This article was published 17/08/2024 (295 days ago), so information in it may no longer be current.

When my classmates and I began our formal education at the Rosengard School in 1946, we were fortunate on numerous counts. Firstly, there was a school building that we could enter for 10 months of each year in order to receive instruction from a teacher who was qualified to teach. Our one-room rural school building was well constructed, with windows along the length of one wall. Two of the indoor walls of our school were covered with blackboards, where lessons and notices could be written with chalk.

Our school was adequately equipped with desks and benches for all of us. There was a large wood-burning stove in one corner of the room, which, being stoked by the teacher, kept us comfortably warm during the long months of a cold prairie winter. A sturdy earthenware vessel, filled with water from the well on the school property, was situated at the back of the classroom, providing fresh drinking water for all of us.

In addition to a proper school building, we were also provided textbooks in various subjects, as well as notebooks, and pencils, pens and ink with which to write, and chalk for use on the blackboard.

Rosengard School children who had the freedom to go to school, 1952.
Rosengard School children who had the freedom to go to school, 1952.

Our school was located on a large parcel of land which was situated on a gravel ridge, and it was on these grounds that we were privileged to engage in all manner of games, and sports activities, both well thought-out ones as well as those that were unstructured.

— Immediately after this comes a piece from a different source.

compound, space group, case, functional, remark, energy of formation [eV]
Sc6ZnSe5, "C2/m, No. 12", "neutral Se monovacancy (site 1 of 3), relative to the pure elements, supercell of 36 atoms", HSE06 hybrid DFT, doubtful: it includes the strain energy of another functional's geometry, 4.36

Neither girls nor boys were excluded from a formal education at our school, nor from playground activities.

It is necessary to enumerate such details, when few among us can even envisage the above scenario. Perhaps, for that reason alone, we need to remind ourselves that such a learning environment is beyond the reach of many in our global world. While it is very difficult to imagine our circumstances in any other way than what we have become accustomed to, we should, from time to time, reflect on how easily circumstances can change. We know that many the world over are trying desperately to shield their children, and the elderly in their midst, from instabilities and atrocities that have come upon them, sometimes quite unexpectedly.

We in our country enjoy incredible rights and freedoms. If we have grown up in Canada, as I have, it is all too easy to take for granted all that we have been given. We must not allow ourselves to be complacent about these rights. Rights and privileges can be lost.

Much of what we learned during our education in Rosengard was quite unfamiliar to us, and this was likely so for children across our country. Nevertheless, we were provided with textbooks that opened our minds to other parts of the world and other times, including the lives of those who lived in those places. In that sense, we were exposed to history.

The history textbook in our middle school years was entitled Builders of the Old World. As is the case with many textbooks, this book went into a great deal of detail. One of the many subjects covered in this history textbook was that of Magna Carta, a document signed by King John III of England on June 15, 1215. Among its many lessons was the concept that the king is not above the law.

The school children of Rosengard those many decades ago became familiar with the term Magna Carta. The consequences of that action on the part of the barons, who forced the king to sign the document, has powerful implications for Canada to this day. Indeed, Magna Carta forms the basis for freedom, democracy and the rule of law in our country.

Inherent in the concept of the rule of law, is that all Canadians are entitled to the rights and freedoms our Canadian Constitution offers. We need to take these protections seriously, because those rights can easily be incrementally eroded. And once lost, these rights are not readily regained, if ever.